About this exercise ▸ Copy each line of the data below in which the word "Cmmm" can be found.

Input for this task ▸

[Start of Attachment]

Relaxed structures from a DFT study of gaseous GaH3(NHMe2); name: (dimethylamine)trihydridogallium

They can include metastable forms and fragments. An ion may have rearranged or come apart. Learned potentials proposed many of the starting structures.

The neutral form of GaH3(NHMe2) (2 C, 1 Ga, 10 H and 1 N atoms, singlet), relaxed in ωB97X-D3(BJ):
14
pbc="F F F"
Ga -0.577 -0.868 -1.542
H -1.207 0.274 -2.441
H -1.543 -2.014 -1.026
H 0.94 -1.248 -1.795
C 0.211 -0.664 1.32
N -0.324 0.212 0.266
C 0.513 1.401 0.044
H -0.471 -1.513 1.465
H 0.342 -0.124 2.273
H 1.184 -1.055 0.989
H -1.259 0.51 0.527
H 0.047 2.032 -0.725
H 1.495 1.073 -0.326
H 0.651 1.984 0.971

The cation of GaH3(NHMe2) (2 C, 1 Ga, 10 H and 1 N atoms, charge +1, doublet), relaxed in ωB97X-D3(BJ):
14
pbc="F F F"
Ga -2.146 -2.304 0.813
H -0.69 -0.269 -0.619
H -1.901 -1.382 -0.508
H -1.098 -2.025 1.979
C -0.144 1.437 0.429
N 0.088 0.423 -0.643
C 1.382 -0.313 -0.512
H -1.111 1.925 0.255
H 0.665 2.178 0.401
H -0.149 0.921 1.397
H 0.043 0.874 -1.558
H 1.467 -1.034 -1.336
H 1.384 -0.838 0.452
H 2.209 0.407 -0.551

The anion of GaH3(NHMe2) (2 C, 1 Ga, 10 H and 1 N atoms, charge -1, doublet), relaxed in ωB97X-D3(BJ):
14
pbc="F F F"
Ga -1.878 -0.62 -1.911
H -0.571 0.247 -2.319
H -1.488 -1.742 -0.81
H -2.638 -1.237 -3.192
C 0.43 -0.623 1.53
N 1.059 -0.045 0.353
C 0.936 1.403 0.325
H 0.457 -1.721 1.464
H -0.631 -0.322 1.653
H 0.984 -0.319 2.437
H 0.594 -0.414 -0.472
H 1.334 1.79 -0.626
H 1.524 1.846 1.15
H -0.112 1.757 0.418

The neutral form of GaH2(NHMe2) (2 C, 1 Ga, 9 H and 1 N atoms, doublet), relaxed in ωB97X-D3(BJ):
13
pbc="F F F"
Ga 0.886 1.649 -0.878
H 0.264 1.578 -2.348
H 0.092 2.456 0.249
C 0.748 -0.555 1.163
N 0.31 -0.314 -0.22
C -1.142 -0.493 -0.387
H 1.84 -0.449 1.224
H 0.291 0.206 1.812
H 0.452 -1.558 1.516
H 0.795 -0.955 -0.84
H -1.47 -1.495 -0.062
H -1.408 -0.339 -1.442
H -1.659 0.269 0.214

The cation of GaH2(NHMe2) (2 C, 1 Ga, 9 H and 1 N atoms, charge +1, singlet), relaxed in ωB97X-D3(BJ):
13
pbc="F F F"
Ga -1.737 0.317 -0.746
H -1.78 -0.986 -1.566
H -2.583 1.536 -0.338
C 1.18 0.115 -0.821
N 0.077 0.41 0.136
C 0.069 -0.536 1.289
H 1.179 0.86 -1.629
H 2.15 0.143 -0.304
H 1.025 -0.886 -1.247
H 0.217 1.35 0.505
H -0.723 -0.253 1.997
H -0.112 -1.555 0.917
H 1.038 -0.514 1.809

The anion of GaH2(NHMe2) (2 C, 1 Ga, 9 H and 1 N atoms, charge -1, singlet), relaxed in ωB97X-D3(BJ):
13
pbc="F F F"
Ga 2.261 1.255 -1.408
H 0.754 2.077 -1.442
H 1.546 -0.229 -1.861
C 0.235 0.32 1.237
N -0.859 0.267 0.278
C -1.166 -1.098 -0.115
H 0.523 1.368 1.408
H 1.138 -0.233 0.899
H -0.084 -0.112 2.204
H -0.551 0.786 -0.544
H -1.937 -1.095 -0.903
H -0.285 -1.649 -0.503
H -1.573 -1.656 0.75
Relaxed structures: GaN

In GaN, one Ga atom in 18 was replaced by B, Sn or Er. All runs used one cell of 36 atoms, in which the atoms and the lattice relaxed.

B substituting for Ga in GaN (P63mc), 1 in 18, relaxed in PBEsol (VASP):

[End of Attachment]
[Start of Attachment]

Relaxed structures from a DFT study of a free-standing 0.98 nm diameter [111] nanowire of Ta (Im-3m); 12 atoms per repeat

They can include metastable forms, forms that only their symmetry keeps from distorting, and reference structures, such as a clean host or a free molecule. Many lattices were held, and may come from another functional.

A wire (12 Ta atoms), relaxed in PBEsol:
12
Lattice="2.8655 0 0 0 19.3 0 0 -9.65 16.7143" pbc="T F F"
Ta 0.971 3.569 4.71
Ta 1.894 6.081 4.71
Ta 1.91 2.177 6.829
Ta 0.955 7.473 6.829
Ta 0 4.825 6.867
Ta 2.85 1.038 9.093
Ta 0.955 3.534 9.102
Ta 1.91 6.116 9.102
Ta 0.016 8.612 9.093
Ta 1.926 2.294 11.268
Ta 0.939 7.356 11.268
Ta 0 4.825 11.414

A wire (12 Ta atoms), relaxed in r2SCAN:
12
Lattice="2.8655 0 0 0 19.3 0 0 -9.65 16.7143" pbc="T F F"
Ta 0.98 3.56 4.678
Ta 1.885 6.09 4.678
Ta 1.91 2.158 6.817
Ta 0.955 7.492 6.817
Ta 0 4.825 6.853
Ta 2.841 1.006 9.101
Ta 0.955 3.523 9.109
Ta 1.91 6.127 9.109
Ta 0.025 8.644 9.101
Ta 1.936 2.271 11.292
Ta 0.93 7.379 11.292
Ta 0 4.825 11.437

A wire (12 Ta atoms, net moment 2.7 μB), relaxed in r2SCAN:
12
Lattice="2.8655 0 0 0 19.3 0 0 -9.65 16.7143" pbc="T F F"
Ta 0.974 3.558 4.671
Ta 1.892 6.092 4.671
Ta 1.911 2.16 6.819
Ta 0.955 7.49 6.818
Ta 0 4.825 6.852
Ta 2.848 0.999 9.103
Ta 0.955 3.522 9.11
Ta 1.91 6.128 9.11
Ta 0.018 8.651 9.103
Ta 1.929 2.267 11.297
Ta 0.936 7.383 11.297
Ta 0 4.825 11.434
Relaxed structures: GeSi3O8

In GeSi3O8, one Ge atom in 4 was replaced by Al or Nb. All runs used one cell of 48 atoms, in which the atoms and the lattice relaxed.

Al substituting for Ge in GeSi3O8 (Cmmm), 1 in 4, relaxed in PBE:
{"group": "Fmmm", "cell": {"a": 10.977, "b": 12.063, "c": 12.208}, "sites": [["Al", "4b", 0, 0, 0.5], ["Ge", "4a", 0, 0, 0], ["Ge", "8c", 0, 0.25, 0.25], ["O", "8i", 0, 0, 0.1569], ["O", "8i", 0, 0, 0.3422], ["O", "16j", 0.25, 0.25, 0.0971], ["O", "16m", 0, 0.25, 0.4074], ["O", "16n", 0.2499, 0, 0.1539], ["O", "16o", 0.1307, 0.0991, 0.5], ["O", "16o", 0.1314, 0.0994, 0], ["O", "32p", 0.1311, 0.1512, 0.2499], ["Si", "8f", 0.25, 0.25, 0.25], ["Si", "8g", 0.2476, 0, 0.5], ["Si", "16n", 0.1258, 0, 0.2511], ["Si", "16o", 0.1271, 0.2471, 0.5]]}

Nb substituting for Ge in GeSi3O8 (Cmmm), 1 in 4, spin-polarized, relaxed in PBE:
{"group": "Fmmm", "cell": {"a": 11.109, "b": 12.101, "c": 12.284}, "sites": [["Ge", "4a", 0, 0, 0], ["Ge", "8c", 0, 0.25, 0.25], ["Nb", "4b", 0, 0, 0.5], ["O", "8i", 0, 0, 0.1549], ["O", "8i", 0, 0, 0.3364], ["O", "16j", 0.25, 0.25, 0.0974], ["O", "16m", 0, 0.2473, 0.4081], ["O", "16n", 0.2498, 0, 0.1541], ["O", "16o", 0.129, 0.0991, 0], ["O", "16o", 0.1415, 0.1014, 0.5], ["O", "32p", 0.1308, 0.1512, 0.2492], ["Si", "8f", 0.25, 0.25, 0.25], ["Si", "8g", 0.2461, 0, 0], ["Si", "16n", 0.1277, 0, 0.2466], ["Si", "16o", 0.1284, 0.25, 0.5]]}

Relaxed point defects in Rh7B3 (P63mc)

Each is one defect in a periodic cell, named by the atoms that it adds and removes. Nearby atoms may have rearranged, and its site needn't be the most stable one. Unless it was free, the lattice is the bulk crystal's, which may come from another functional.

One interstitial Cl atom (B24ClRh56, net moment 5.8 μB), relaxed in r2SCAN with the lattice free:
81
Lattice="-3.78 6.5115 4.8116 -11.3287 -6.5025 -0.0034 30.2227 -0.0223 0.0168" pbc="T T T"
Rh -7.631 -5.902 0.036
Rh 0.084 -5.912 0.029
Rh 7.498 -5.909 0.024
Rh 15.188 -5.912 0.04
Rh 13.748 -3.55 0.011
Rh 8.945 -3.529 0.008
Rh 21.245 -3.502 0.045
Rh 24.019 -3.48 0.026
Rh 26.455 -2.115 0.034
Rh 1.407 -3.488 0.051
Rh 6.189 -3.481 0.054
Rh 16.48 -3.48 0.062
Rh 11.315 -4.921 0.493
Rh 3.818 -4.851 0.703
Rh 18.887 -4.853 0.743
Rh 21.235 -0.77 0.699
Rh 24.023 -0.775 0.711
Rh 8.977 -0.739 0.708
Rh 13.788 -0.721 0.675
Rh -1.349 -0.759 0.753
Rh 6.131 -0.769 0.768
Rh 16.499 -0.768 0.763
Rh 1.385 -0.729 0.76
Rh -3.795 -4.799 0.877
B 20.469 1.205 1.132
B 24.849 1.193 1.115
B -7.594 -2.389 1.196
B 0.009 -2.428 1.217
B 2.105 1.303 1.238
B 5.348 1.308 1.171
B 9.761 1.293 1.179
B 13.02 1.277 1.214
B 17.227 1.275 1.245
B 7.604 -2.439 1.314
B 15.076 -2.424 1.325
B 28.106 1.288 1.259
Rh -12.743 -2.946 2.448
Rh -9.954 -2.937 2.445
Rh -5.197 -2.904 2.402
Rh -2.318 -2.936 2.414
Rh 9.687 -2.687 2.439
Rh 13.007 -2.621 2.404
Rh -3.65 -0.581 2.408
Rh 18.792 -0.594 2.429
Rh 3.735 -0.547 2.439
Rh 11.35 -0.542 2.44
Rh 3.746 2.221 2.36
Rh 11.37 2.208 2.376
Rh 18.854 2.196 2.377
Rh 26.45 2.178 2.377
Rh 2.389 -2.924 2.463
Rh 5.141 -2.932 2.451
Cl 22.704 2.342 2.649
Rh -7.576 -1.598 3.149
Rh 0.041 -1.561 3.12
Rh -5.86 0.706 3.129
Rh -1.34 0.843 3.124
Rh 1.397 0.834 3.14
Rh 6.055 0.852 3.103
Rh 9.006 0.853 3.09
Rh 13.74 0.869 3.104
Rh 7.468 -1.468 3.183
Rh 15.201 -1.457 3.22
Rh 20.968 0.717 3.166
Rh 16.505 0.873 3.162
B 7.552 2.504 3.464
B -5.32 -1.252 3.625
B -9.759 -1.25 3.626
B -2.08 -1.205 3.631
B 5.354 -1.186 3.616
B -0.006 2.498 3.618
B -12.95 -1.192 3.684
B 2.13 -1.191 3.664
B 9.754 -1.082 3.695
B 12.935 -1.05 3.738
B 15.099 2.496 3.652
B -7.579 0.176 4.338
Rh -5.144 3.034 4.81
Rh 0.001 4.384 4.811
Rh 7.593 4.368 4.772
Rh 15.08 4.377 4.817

[End of Attachment]
[Start of Attachment]

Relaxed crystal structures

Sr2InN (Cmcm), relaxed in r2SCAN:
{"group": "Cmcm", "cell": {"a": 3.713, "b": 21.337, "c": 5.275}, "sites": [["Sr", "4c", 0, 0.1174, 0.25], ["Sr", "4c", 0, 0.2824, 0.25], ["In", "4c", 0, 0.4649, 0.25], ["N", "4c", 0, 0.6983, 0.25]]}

[End of Attachment]

Worked solution ▸
Al substituting for Ge in GeSi3O8 (Cmmm), 1 in 4, relaxed in PBE:
Nb substituting for Ge in GeSi3O8 (Cmmm), 1 in 4, spin-polarized, relaxed in PBE:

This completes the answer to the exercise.